Filipino megastar, Sharon Cuneta, has recently admitted in the media that she’s going through a “midlife crisis.” She said that she lost faith in her self. “I hated myself for the way I looked and the time I continued to waste by not focusing and working on bettering my own person,” Sharon honestly confessed. She added that she became complacent about her weight battle and she apologized to her fans for “letting them down.”

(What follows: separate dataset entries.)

{"formula": "non-crystalline Ge0.49Se0.32As0.19", "xc": "ML-r2SCAN with HSE06's shift", "remark": "a learned potential made the glass; this method failed a lab check", "estimated Tauc bandgap Eg [eV]": 0.62}
{"formula": "non-crystalline Se0.62Ge0.29Te0.09", "xc": "ML-r2SCAN with HSE06's shift", "remark": "a learned potential made the glass; this method failed a lab check", "estimated Tauc bandgap Eg [eV]": 1.42}
{"formula": "amorphous Hf78Sc14Ni8 oxide", "xc": "ML-r2SCAN with HSE06's shift", "remark": "a learned potential made the glass; this method failed a lab check", "estimated Tauc bandgap Eg [eV]": 5.02}
{"formula": "non-crystalline Nb0.78Ti0.12Hf0.1Ox", "xc": "ML-r2SCAN with HSE06's shift", "remark": "a learned potential made the glass; this method failed a lab check", "estimated Tauc bandgap Eg [eV]": 4.16}
{"formula": "amorphous Hf87Pa13 oxide", "xc": "ML-r2SCAN with HSE06's shift", "remark": "a learned potential made the glass; this method failed a lab check", "estimated Tauc bandgap Eg [eV]": 4.70}
{"formula": "amorphous In7Sb3Te70Se20", "xc": "ML-r2SCAN with HSE06's shift", "remark": "a learned potential made the glass; this method failed a lab check", "estimated Tauc bandgap Eg [eV]": 0.61}
{"formula": "amorphous Pb33Te67", "xc": "ML-r2SCAN with HSE06's shift", "remark": "a learned potential made the glass; this method failed a lab check", "estimated Tauc bandgap Eg [eV]": 0.76}
{"formula": "non-crystalline Se0.84Te0.16", "xc": "ML-r2SCAN with HSE06's shift", "remark": "a learned potential made the glass; this method failed a lab check", "estimated Tauc bandgap Eg [eV]": 1.14}
{"formula": "non-crystalline Se0.54S0.38Ge0.08", "xc": "ML-r2SCAN with HSE06's shift", "remark": "a learned potential made the glass; this method failed a lab check", "estimated Tauc bandgap Eg [eV]": 1.82}
{"formula": "amorphous Si72Lu15P13 oxide", "xc": "ML-r2SCAN with HSE06's shift", "remark": "a learned potential made the glass; this method failed a lab check", "estimated Tauc bandgap Eg [eV]": 6.89}
{"formula": "non-crystalline Lu0.54Si0.33Mg0.13O1.6", "xc": "ML-r2SCAN with HSE06's shift", "remark": "a learned potential made the glass; this method failed a lab check", "estimated Tauc bandgap Eg [eV]": 5.74}
{"formula": "non-crystalline Ta0.54Bi0.36Si0.1O2.09", "xc": "ML-r2SCAN with HSE06's shift", "remark": "a learned potential made the glass; this method failed a lab check", "estimated Tauc bandgap Eg [eV]": 4.24}
{"formula": "non-crystalline tantalum niobium phosphorus oxynitride (Ta0.68Nb0.25P0.07ON)", "xc": "ML-r2SCAN with HSE06's shift", "remark": "a learned potential made the glass; this method failed a lab check", "estimated Tauc bandgap Eg [eV]": 3.11}
{"formula": "non-crystalline S0.49Si0.28Se0.12Ag0.11", "xc": "ML-r2SCAN with HSE06's shift", "remark": "a learned potential made the glass; this method failed a lab check", "estimated Tauc bandgap Eg [eV]": 2.68}
{"formula": "amorphous Co49Ir35Bi16 oxide", "xc": "ML-r2SCAN with HSE06's shift", "remark": "a learned potential made the glass; this method failed a lab check", "estimated Tauc bandgap Eg [eV]": 3.46}
{"formula": "non-crystalline Y0.87Mg0.13Ox", "xc": "ML-r2SCAN with HSE06's shift", "remark": "a learned potential made the glass; this method failed a lab check", "estimated Tauc bandgap Eg [eV]": 5.15}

“Midlife crisis” is a term coined by Canadian psychologist/psychoanalyst Eliot Jaques in 1965. It’s referred to as a time of life (from age 40s to 50s and beyond) when a person realizes his or her own mortality and the limitedness of time left. Such transition is usually triggered by stressors related to career, marriage, physical appearance or changes associated with aging, romantic relationships, financial expenditures, work-life balance, among others.
Based on empirical studies in adult development psychology, this so-called “midlife crisis” is not a universal or even near-universal phenomenon. One noted study, for example, is the normative aging study by Costa and Mcrae in the 80s. The middle-aged persons in their study were followed from their early 20s throughout their adulthood. And they found out that the only ones with a “midlife crisis” (i.e. depression, despair) were the ones who, in their 20s, were also depressed and anxious.
The way I see it, the so-called “midlife crisis” is two things that makes it a myth: 1. It’s not related to “age;” and 2. It’s proven to be not a general phenomenon applied to all. If you’re so depressed or desperate in your 40s, 50s, and beyond, there could be many underlying causes for this. And the least of these causes is your “age!” You’ve likely experienced countless crises in your adult years where you missed growing or developing strong psychological boundaries. In cases like this, once a crisis-prone individual, always a crisis-prone individual, no matter what age you turn to.